_What you need to do_. In the entries below, find the line containing "[DFT (r2SCAN)] CsGa5S8" and the line containing "[DFT (r2SCAN)] TiPd2O6". Copy those two lines and everything between them exactly, and only that.

_Material for this exercise_.
DFT results

* C<sub>6</sub>H<sub>8</sub>N<sub>2</sub>O<sub>2</sub>S<sub>2</sub> (P2<sub>1</sub>/c, no. 14): r2SCAN+rVV10 electrons per atom (filled shells, N 2p) 3.4, band centre from the valence band top (filled shells, N 2p) -4.49 eV, electrons per atom (filled shells, S 3p) 2.7, band centre from the valence band top (filled shells, S 3p) -4.36 eV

DFT results

r²SCAN run on amorphous gallium zinc oxide with an atomic Ga:Zn ratio of 2:1, O atom (bonded to 3 Ga and 1 Zn; to 3 Ga without the defect; 2.45 Å from the defect) at interstitial H (charge -1; as H on metal; nearest metals Ga at 1.7 Å, Ga at 1.8 Å, Ga at 3.2 Å, Ga at 3.3 Å and Ga at 3.6 Å) (remark: such values missed their lab check; a learned potential made the glass; usually not the lowest form at this charge; includes a lasting rearrangement of the glass) finished: ¹⁷O NMR quadrupolar coupling parameter C_Q = -2.51 MHz, quadrupolar asymmetry = 0.39
rev-vdW-DF2 run on surface-bound CH3 on the mixed Si/Ti-terminated (0001) plane of Ti5Si3, slab cell with a surface area of 1.44 nm² (remark: not checked against measurements; the surface itself rearranges; at best metastable in rev-vdW-DF2; the program warned about an electronic state) finished: E_ads per adsorbate at 12.5 nm⁻² (average, negative = bound) = -1.43 eV
HSE06-D3(BJ)//r2SCAN+rVV10 run on bulk solid LaF3 (P-3c1), etch reaction LaF3(s) + H2O(g) → LaF2(OH)(g) + HF(g) (remark: only r2SCAN+rVV10 has a lab check's verdict) finished: net reaction energy per atom removed = 5.08 eV
HSE06 + Boltzmann transport with a constant mean free path run on Au2La (P6/mmm, no. 191), r²SCAN geometry (remark: not checked against measurements; the lattice has imaginary phonons at 295 K in one or more functionals) finished: transverse Lorentz-force magnetoresistance Δρ/ρ (mean over three axes, B × MFP = 100 T nm) = 1.0 %, transverse Lorentz-force magnetoresistance Δρ/ρ (mean over three axes, B × MFP = 1000 T nm) = 36 %, longitudinal orbital magnetoresistance Δρ/ρ at Bℓ = 100 T nm, averaged over three axes = 0.42 %, longitudinal orbital magnetoresistance Δρ/ρ at Bℓ = 1000 T nm, averaged over three axes = 8.2 %
r²SCAN run on amorphous phase of In-Ga-Zn-O with 2:1:1 cation stoichiometry, Ga atom (bonded to 4 O; 3.88 Å from the defect) at an O vacancy (charge +2; the missing O was bonded to 2 In and 1 Ga; nearest metals In at 2.2 Å, Ga at 2.9 Å, Zn at 3.2 Å, In at 3.4 Å and Ga at 3.8 Å) (remark: such values missed their lab check; a learned potential made the glass) finished: ⁷¹Ga quadrupolar coupling constant C_Q = 25.1 MHz, quadrupolar asymmetry = 0.89
PBE0-D3(BJ)//ωB97X-D3(BJ) run on gas-phase dissociative electron attachment e⁻ + Sc(OMe)3 → Sc(OMe)2⁻ + OCH3 (remark: not checked against measurements) finished: thermochemical reaction threshold ΔE(0 K) = 4.08 eV
ωB97M-V//r2SCAN+rVV10 run on N,N'-dimethyl-2,4-pentanediimine (enamine) adsorbed on α-cristobalite SiO2(101) with 4.9 single silanols per nm², coverage 0.61 per nm², reacted: C7H15N2 (with H from the surface, unbound) (remark: the same calculation in r2SCAN+rVV10 missed its lab check; other products may be lower) finished: reactive adsorption energy from the gas (negative if exothermic) = -1.23 eV
r²SCAN run on In-doped polar orthorhombic ZrO2 (Pca2₁) with In on 6.25% of cation sites and charge-compensating vacancies on 1.56% of O sites, zero stress, single Zr30In2O63 SQS, single domain, axis 1 ∥ long axis, axis 3 ∥ P (fluorite reference) (remark: not checked against measurements) finished: C44 = 80 GPa, C55 = 74 GPa, C66 = 107 GPa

According to DFT (r2SCAN), C4 Hf2 W1 Zr1 (space group C2/m) (-1% isotropic strain within the (100) plane) has an average volume per atom of 11.8 Å^3/atom.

Computed values

Compound & Space group & Case & Functional & Remark & Result \\
\hline
ZrAuCu(100) slab & I4mm, tetragonal & 8.5 Å film & HSE & - & density of states within about 0.2 eV of the Fermi energy 0.397 states/eV per atom \\
Ni9Al2Si & P4/mmm & - & TASK & - & density of states within about 0.4 eV of the Fermi energy 0.935 states/eV per atom \\
InAl4As3Sb2 & Imm2 & (100) surface, 8.4 Å film & r²SCAN & - & E$_{vac}$ − E$_{VBM}$ 5.1 eV \\
SrAuBi$_{2}$ & - & film, in (100) orientation,, about 7 Å thick (on the ordered crystal's own axes), with Ba for the outermost Sr & r²SCAN & doubtful & density of states within about 0.2 eV of the Fermi energy 0.583 states/eV per atom \\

Compound & Space group & System & Method & Remark & Highest Γ-point phonon frequency [1/cm] & measured \\
\hline
orthorhombic titanium platinum gallium boride Ti$_{3}$Pt$_{3}$Ga$_{2}$B & Amm2 & - & PET-OMat-S (machine-learned potential) & without LO-TO splitting & 459 & - \\
Sn2Ge3Pb3 & Pm & - & SevenNet-0 (machine-learned potential) & without LO-TO splitting & 190 & - \\
trigonal indium gallium aluminum arsenide In$_{3}$Ga$_{2}$AlAs$_{6}$ & P3m1 & - & GFN1-xTB (tight binding) & without LO-TO splitting & 319 & - \\
orthorhombic gallium aluminum phosphide GaAlP$_{2}$ & Pmn2$_{1}$ & ε$_{biax}$ = -3% in the (001) plane & GGA-PBEsol & without LO-TO splitting & 465 & - \\
indium sulfide InS & - & 2D form, uniaxial strain ε$_{yy}$ = +0.75%, y in-plane and ⊥ shortest lattice vector & GGA-PBE & without LO-TO splitting & 277 & - \\
PbSi3C2Ge2 & Cmm2 & - & PET-MAD-S 1.6 (machine-learned potential) & without LO-TO splitting & 748 & - \\
Sn3Se2Te & P-3m1 & +0.75% biaxial strain in the (0001) plane & GGA-PBEsol & without LO-TO splitting & 150 & - \\
hexagonal Ca$_{2}$H$_{3}$NO$_{6}$ & P$\bar{6}$2m & - & r²SCAN & without LO-TO splitting & 3832 & - \\
hexagonal titanium sulfide TiS$_{2}$ & P6$_{3}$/mmc & - & rVV10 & without LO-TO splitting & 371 & - \\
orthorhombic scandium gallium nitride Sc$_{6}$GaN$_{7}$ & Immm & - & SevenNet-l3i5 (machine-learned potential) & without LO-TO splitting & 632 & - \\
cubic calcium osmium gallium oxide Ca$_{2}$OsGaO$_{6}$ & Fm$\bar{3}$m & - & GGA-PBEsol & not the ground state; without LO-TO splitting & 888 & - \\
MgCu4S5 & R3m & - & MACE-MPA-0 (machine-learned potential) & without LO-TO splitting & 343 & - \\
orthorhombic SiGe$_{3}$O$_{8}$ & Immm & - & GGA-PBEsol & without LO-TO splitting & 847 & - \\
CdHg4ZnTe6 & Cm & - & PET-OMat-S (machine-learned potential) & without LO-TO splitting & 152 & - \\
NbW & Cmmm & -1.5% uniaxial strain along [010] & GGA-PBE & without LO-TO splitting & 224 & - \\
ScTeCl & - & 2D form & r²SCAN & without LO-TO splitting & 300 & - \\
orthorhombic sodium oxide NaO & Immm & - & GGA-PBE & without LO-TO splitting & 825 & NaO (P-62m): highest zone-centre phonon = 794 cm⁻¹ (powder, Raman) \\
tetragonal Rb$_{2}$Mg$_{2}$SbBi & P4mm & - & PET-MAD-S 1.6 (machine-learned potential) & without LO-TO splitting & 254 & - \\
rhombohedral sodium bismuth zirconium oxide NaBiZr$_{2}$O$_{6}$ & R3 & ε$_{biax}$ = -1% in the (10$\bar{1}$0) plane & r²SCAN & without LO-TO splitting & 782 & - \\
hexagonal Al$_{2}$SeS & P$\bar{6}$m2 & - & PET-OMAD-S+D3(BJ) (machine-learned potential) & without LO-TO splitting & 469 & - \\
Ga2SeS & - & sheet, +3% biaxial strain in its plane & GGA-PBEsol & without LO-TO splitting & 326 & - \\
rock-salt ZnO & - & uniaxial [110] strain of +2% & SevenNet-l3i5+D3(BJ) (machine-learned potential) & without LO-TO splitting & 253 & ZnO (P63mc): highest zone-centre phonon = 552 cm⁻¹ (the silent B1 mode, at 10 K, by inelastic neutron scattering, on a single crystal) \\
tetragonal magnesium zinc oxide MgZnO$_{2}$ & P$\bar{4}$m2 & +2% equibiaxial strain in (001), other strain components zero & GGA-PBE & without LO-TO splitting & 482 & - \\
orthorhombic lead zirconium titanium oxide Pb$_{2}$ZrTiO$_{6}$ & Pmm2 & - & GGA-PBE & without LO-TO splitting & 718 & - \\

DFT results

Y₃Pd₄Ge₄ in Immm, orthorhombic; r2SCAN; average interband contribution to Im(ε) in the 800–2500 nm range: 22
NbNiIr₂ in P4/mmm, tetragonal; r2SCAN; average interband contribution to Im(ε) in the 800–2500 nm range: 34
Hf5Ru6Ga in Immm; r2SCAN; average interband contribution to Im(ε) in the 800–2500 nm range: 19
Hf₃RhSi₃ in Cmcm, orthorhombic; r2SCAN; average interband contribution to Im(ε) in the 800–2500 nm range: 41
HfPdAg in C2/m; r2SCAN; average interband contribution to Im(ε) in the 800–2500 nm range: 13
La₂MgNi₃Sn₄ in P4̄m2, tetragonal; r2SCAN; average interband contribution to Im(ε) in the 800–2500 nm range: 23
TiNbRu₂ in P4/mmm, tetragonal; r2SCAN; average interband contribution to Im(ε) in the 800–2500 nm range: 42
Sc2IrAgC in P4/mmm; r2SCAN; average interband contribution to Im(ε) in the 800–2500 nm range: 30
Ta₄CrMn₃ in P4/mmm, tetragonal; r2SCAN; average interband contribution to Im(ε) in the 800–2500 nm range: 21
HfRhPdGa in I4̄m2, tetragonal; r2SCAN; average interband contribution to Im(ε) in the 800–2500 nm range: 29
Ba₂PtBi₃ in Fmmm, orthorhombic; r2SCAN+rVV10; average interband contribution to Im(ε) in the 800–2500 nm range: 16
La7Ru2Ag2 in Cmmm; r2SCAN; average interband contribution to Im(ε) in the 800–2500 nm range: 35
Ta5Sb4 in I4/m; r2SCAN; average interband contribution to Im(ε) in the 800–2500 nm range: 36
La₃Al₅ in Cmcm, orthorhombic; r2SCAN; average interband contribution to Im(ε) in the 800–2500 nm range: 32
Ba2NiCuSb2 in P-6m2; r2SCAN+rVV10; average interband contribution to Im(ε) in the 800–2500 nm range: 12
La3CO2 in Fddd; r2SCAN; average interband contribution to Im(ε) in the 800–2500 nm range: 2.5
MgZnBi in C2/m; r2SCAN+rVV10; average interband contribution to Im(ε) in the 800–2500 nm range: 21
ZrNiAuAl in P6₃mc, hexagonal; r2SCAN; average interband contribution to Im(ε) in the 800–2500 nm range: 23
Ba₂AuGe in Cmcm, orthorhombic; r2SCAN; average interband contribution to Im(ε) in the 800–2500 nm range: 17
D023 ZrAl3 in I4/mmm; r2SCAN; average interband contribution to Im(ε) in the 800–2500 nm range: 23
RhCu3Al6 in Pnnm; r2SCAN; average interband contribution to Im(ε) in the 800–2500 nm range: 29
Ca₃In₂Ga in P3̄m1, trigonal; r2SCAN; average interband contribution to Im(ε) in the 800–2500 nm range: 13
Y₂IrSe in R3̄m, rhombohedral; r2SCAN; average interband contribution to Im(ε) in the 800–2500 nm range: 8.1
Ag₂Au₅Al₂ in C2/m, monoclinic; r2SCAN; average interband contribution to Im(ε) in the 800–2500 nm range: 47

- Sr<sub>6</sub>Bi<sub>3</sub>O (Cmc2<sub>1</sub>, No. 36): r2SCAN+rVV10 energy of formation -1.4 eV per atom
- V5Cu4Si4 (I4/m): r2SCAN meta-GGA energy of formation -0.4 eV per atom
- La<sub>4</sub>SeS<sub>5</sub> (Immm, No. 71): r2SCAN+rVV10 energy of formation -2.4 eV per atom
- CsDyVBr<sub>6</sub> (P312, No. 149): r2SCAN+U+rVV10 energy of formation -1.8 eV per atom
- In<sub>5</sub>Ga<sub>6</sub>Sn (C2/m, No. 12): r2SCAN meta-GGA energy of formation 0.1 eV per atom
- Mn<sub>2</sub>Ni<sub>3</sub>IrGa<sub>2</sub> (P-4m2, No. 115): r2SCAN meta-GGA energy of formation -0.4 eV per atom
- PuTiO<sub>5</sub> (C2/m, No. 12): r2SCAN+U energy of formation -2.8 eV per atom
- Zr<sub>2</sub>Be<sub>2</sub>Tl (Cmmm, No. 65): r2SCAN meta-GGA energy of formation -0.3 eV per atom
- Mg<sub>7</sub>In<sub>2</sub> (P-31m, No. 162): r2SCAN meta-GGA energy of formation 0.0 eV per atom
- LuAlCO (P6<sub>3</sub>mc, No. 186): r2SCAN meta-GGA energy of formation -1.9 eV per atom
- BaMg2Pt (Cmcm): r2SCAN meta-GGA energy of formation -0.6 eV per atom
- Br3Cl (P-1): r2SCAN+rVV10 energy of formation 0.0 eV per atom
- Tl<sub>2</sub>SnGeCl<sub>6</sub> (Cm, No. 8): r2SCAN+rVV10 energy of formation -1.1 eV per atom
- Y<sub>2</sub>Au<sub>4</sub>Zn<sub>3</sub> (Cmce, No. 64): r2SCAN meta-GGA energy of formation -0.6 eV per atom
- PuMoF<sub>6</sub> (C2/m, No. 12): r2SCAN+U energy of formation -3.4 eV per atom
- Sr<sub>3</sub>Au<sub>3</sub>Si (C2/m, No. 12): r2SCAN meta-GGA energy of formation -0.7 eV per atom
- Li<sub>3</sub>CeNp<sub>2</sub>Se<sub>6</sub> (C2/m, No. 12): r2SCAN meta-GGA energy of formation -1.8 eV per atom
- SmNpN<sub>2</sub>Te (P2<sub>1</sub>/m, No. 11): r2SCAN meta-GGA energy of formation -1.7 eV per atom
- Tl<sub>3</sub>PuCl<sub>6</sub> (P2<sub>1</sub>/c, No. 14): r2SCAN+rVV10 energy of formation -1.7 eV per atom
- Tl<sub>2</sub>PoBr<sub>6</sub> (P2<sub>1</sub>/c, No. 14): r2SCAN+rVV10 energy of formation -0.8 eV per atom
- KZrPS5 (C2/m): r2SCAN+rVV10 energy of formation -1.2 eV per atom
- MgIn<sub>6</sub>Bi (C2/m, No. 12): r2SCAN meta-GGA energy of formation 0.0 eV per atom
- Ba<sub>2</sub>Ag<sub>2</sub>Sn (C2/c, No. 15): r2SCAN meta-GGA energy of formation -0.5 eV per atom
- ZnScF<sub>5</sub> (C2/c, No. 15): r2SCAN meta-GGA energy of formation -3.5 eV per atom
- NbAlB<sub>4</sub> (Immm, No. 71): r2SCAN meta-GGA energy of formation -0.4 eV per atom
- KAsSeO6 (P312): r2SCAN meta-GGA energy of formation -1.2 eV per atom
- TlScSe<sub>4</sub> (P4/nbm, No. 125): r2SCAN+rVV10 energy of formation -0.9 eV per atom
- Cs<sub>2</sub>UCd<sub>2</sub>As<sub>4</sub> (C2/m, No. 12): r2SCAN+rVV10 energy of formation -0.6 eV per atom
- Ag2CuTaS4 (Pmn21): r2SCAN meta-GGA energy of formation -0.6 eV per atom
- BaPt<sub>4</sub>Si<sub>4</sub> (I4/m, No. 87): r2SCAN meta-GGA energy of formation -0.9 eV per atom
- LiTlFeBr4 (I-4): r2SCAN+U+rVV10 energy of formation -1.1 eV per atom
- Ag<sub>2</sub>RhV<sub>2</sub>S<sub>6</sub> (P-1, No. 2): r2SCAN meta-GGA energy of formation -0.7 eV per atom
Calculated properties

[DFT (r2SCAN)] Sr2Ga2O5 (space group Immm): ΔE_f = -2.33 eV/atom
[DFT (PBEsol)] CdSrCrSnO6 (space group F-43m): ΔE_f = -1.83 eV/atom
[SevenNet-l3i5+D3(BJ) (machine-learned potential)] C2H8CdI2N4O2 (space group P2_1/c): ΔE_f = -0.62 eV/atom
[rSCAN] Pb2TaO4 (space group I4/mmm) (remark: doubtful: it includes the strain energy of another functional's geometry): ΔE_f = -1.91 eV/atom
[rev-vdW-DF2] mitrofanovite Pt3Te4 (space group R-3m) (remark: doubtful: two programs disagree under rev-vdW-DF2): ΔE_f = -0.35 eV/atom
[DFT (PBEsol)] BaCu2BiSb (space group Pmmn): ΔE_f = -0.45 eV/atom
[DFT (r2SCAN)] CsGa5S8 (space group C2/m): ΔE_f = -0.86 eV/atom
[vdW-DF2] Rh2MnIn (space group P4/mmm): ΔE_f = -0.22 eV/atom
[optB88-vdW] Sn2ZnSb2 (space group P3m1): ΔE_f = 0.08 eV/atom
[DFT (r2SCAN)] Li2InGaS4 (space group I-42m): ΔE_f = -1.17 eV/atom
[PET-OMat-S (machine-learned potential)] AuAgSi4P4 (space group P2/c): ΔE_f = 0.13 eV/atom
[DFT (r2SCAN)] LiAg2BiCl6 (space group R3): ΔE_f = -1.11 eV/atom
[DFT (r2SCAN)] C2GeSi (space group R3m): ΔE_f = 0.40 eV/atom
[optPBE-vdW] TiInF6 (space group R-3m): ΔE_f = -2.95 eV/atom
[DFT (PBEsol)] TaNb4TiC3 (space group Cm): ΔE_f = -0.60 eV/atom
[DFT (PBEsol)] BaAg2InSe4 (space group I-42m): ΔE_f = -0.72 eV/atom
[hybrid DFT (HSE06)] MnW3Co8 (space group P-4m2) (remark: doubtful: it includes the strain energy of another functional's geometry): ΔE_f = 0.11 eV/atom
[hybrid DFT (HSE06)] Y2Pt5P2 (space group P4/mmm): ΔE_f = -1.18 eV/atom
[DFT (r2SCAN)] TiPd2O6 (space group P-31m): ΔE_f = -1.38 eV/atom
[r²SCAN+D3(BJ)] TiSn3S6Te2 (space group P3m1): ΔE_f = -0.64 eV/atom
[DFT (r2SCAN)] Ba5Hf4Te13 (space group I4/mmm): ΔE_f = -1.36 eV/atom
[r²SCAN+rVV10] Pb3Zn3SeTe5 (space group P3m1) (remark: doubtful: it includes the strain energy of another functional's geometry): ΔE_f = -0.38 eV/atom
[MACE-MPA-0 (machine-learned potential)] BaCa2Cu2Si2 (space group R-3m): ΔE_f = -0.33 eV/atom
[DFT (PBEsol)] zinc-blende SiSn: ΔE_f = 0.13 eV/atom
When Rh2Zn (I4/mmm) is calculated with DFT-HSE06 (remark: doubtful: it includes the strain energy of another functional's geometry), the energy of formation is -0.2 eV/atom.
{"compound": "SrHOBr", "space_group": "P63mc", "method": "MGGAC", "electron effective mass [electron masses]": 0.40}
{"compound": "tetragonal Ba2Zn7Cd", "space_group": "P-4m2", "system": "ε_[110] = +2%, uniaxial", "method": "SevenNet-0 (machine-learned potential)", "volume [Å³ per atom]": 23.6}
{"compound": "orthorhombic CdZnTe2", "space_group": "Pmm2", "method": "HSE06", "volume [Å³ per atom]": 32.1}
{"compound": "B2 FeCo", "method": "PET-OMat-S (machine-learned potential)", "volume [Å³ per atom]": 11.5, "experimental value": "volume 11.66 Å³/atom (diffraction)"}
{"compound": "Li3CuCl4", "space_group": "R3m", "method": "PET-MAD-S 1.6+D3(BJ) (machine-learned potential)", "formation energy [eV per atom]": -1.73}
{"compound": "rhombohedral SrZnAsH", "space_group": "R-3m", "system": "at the lattice parameters of CaZnAsH", "method": "HSE06", "calculated smallest direct gap [eV]": 2.331}
{"compound": "V8CrMo", "space_group": "C2/m", "method": "r2SCAN", "lattice constant a [Å]": 12.19, "lattice constant b [Å]": 4.196, "lattice constant c [Å]": 5.233, "density [g/cm³]": 6.961, "mean distance to the nearest neighbour [Å]": 2.538, "β of the conventional cell [°]": 98.09}
{"compound": "anti-Ruddlesden–Popper Ca4Bi2O", "method": "AM05", "electron effective mass [electron masses]": 0.19}
{"compound": "ε-dititanium nitride", "system": "ε_[001] = -3%, uniaxial", "method": "OFR2", "volume [Å³ per atom]": 12.0, "experimental value": "unstrained Ti2N (P42/mnm): volume 12.37 Å³/atom (diffraction)"}
{"compound": "monoclinic RbKCu4Cl4I2", "space_group": "Pm", "system": "(100) in-plane biaxial strain of +3%", "method": "r²SCAN0", "calculated smallest direct gap [eV]": 4.382}
{"compound": "tetragonal Al5PAs2Sb2", "space_group": "I-4m2", "method": "r2SCAN", "bulk modulus [GPa]": 69}
{"compound": "rock-salt SnSe", "space_group": "Fm-3m", "system": "+2.25% biaxial strain in the (111) plane", "method": "HSE06", "calculated band gap [eV]": 0.00, "experimental value": "unstrained SnSe (B29, Pnma): band gap 0.88 eV"}
{"compound": "monoclinic Zn4SSeTe2", "space_group": "C2/m", "method": "r2SCAN", "formation energy [eV per atom]": -0.37}
{"compound": "monoclinic Hg3Cu7", "space_group": "C2/m", "system": "ε_[001] = -1.5%, uniaxial", "method": "r2SCAN", "lattice constant a [Å]": 13.95, "lattice constant b [Å]": 3.987, "lattice constant c [Å]": 5.322, "density [g/cm³]": 12.12, "mean distance to the nearest neighbour [Å]": 2.602, "shortest distance from Hg to its first shell of neighbours [Å]": 2.590}
{"compound": "TiMn4Mo5", "space_group": "P4/mmm", "method": "PBEsol+SOC", "density of states within about 0.2 eV of the Fermi level [states/eV per atom]": 1.306, "largest spin moment on one atom [μB]": 1.642, "largest orbital moment on one atom, in size [μB]": 0.016}
{"compound": "tetragonal BaPd2AsSb", "space_group": "I4/mmm", "method": "PET-OMAD-S (machine-learned potential)", "lowest optical phonon at the zone centre (negative if imaginary) [cm⁻¹]": 56.25}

_Task result_.
[DFT (r2SCAN)] CsGa5S8 (space group C2/m): ΔE_f = -0.86 eV/atom
[vdW-DF2] Rh2MnIn (space group P4/mmm): ΔE_f = -0.22 eV/atom
[optB88-vdW] Sn2ZnSb2 (space group P3m1): ΔE_f = 0.08 eV/atom
[DFT (r2SCAN)] Li2InGaS4 (space group I-42m): ΔE_f = -1.17 eV/atom
[PET-OMat-S (machine-learned potential)] AuAgSi4P4 (space group P2/c): ΔE_f = 0.13 eV/atom
[DFT (r2SCAN)] LiAg2BiCl6 (space group R3): ΔE_f = -1.11 eV/atom
[DFT (r2SCAN)] C2GeSi (space group R3m): ΔE_f = 0.40 eV/atom
[optPBE-vdW] TiInF6 (space group R-3m): ΔE_f = -2.95 eV/atom
[DFT (PBEsol)] TaNb4TiC3 (space group Cm): ΔE_f = -0.60 eV/atom
[DFT (PBEsol)] BaAg2InSe4 (space group I-42m): ΔE_f = -0.72 eV/atom
[hybrid DFT (HSE06)] MnW3Co8 (space group P-4m2) (remark: doubtful: it includes the strain energy of another functional's geometry): ΔE_f = 0.11 eV/atom
[hybrid DFT (HSE06)] Y2Pt5P2 (space group P4/mmm): ΔE_f = -1.18 eV/atom
[DFT (r2SCAN)] TiPd2O6 (space group P-31m): ΔE_f = -1.38 eV/atom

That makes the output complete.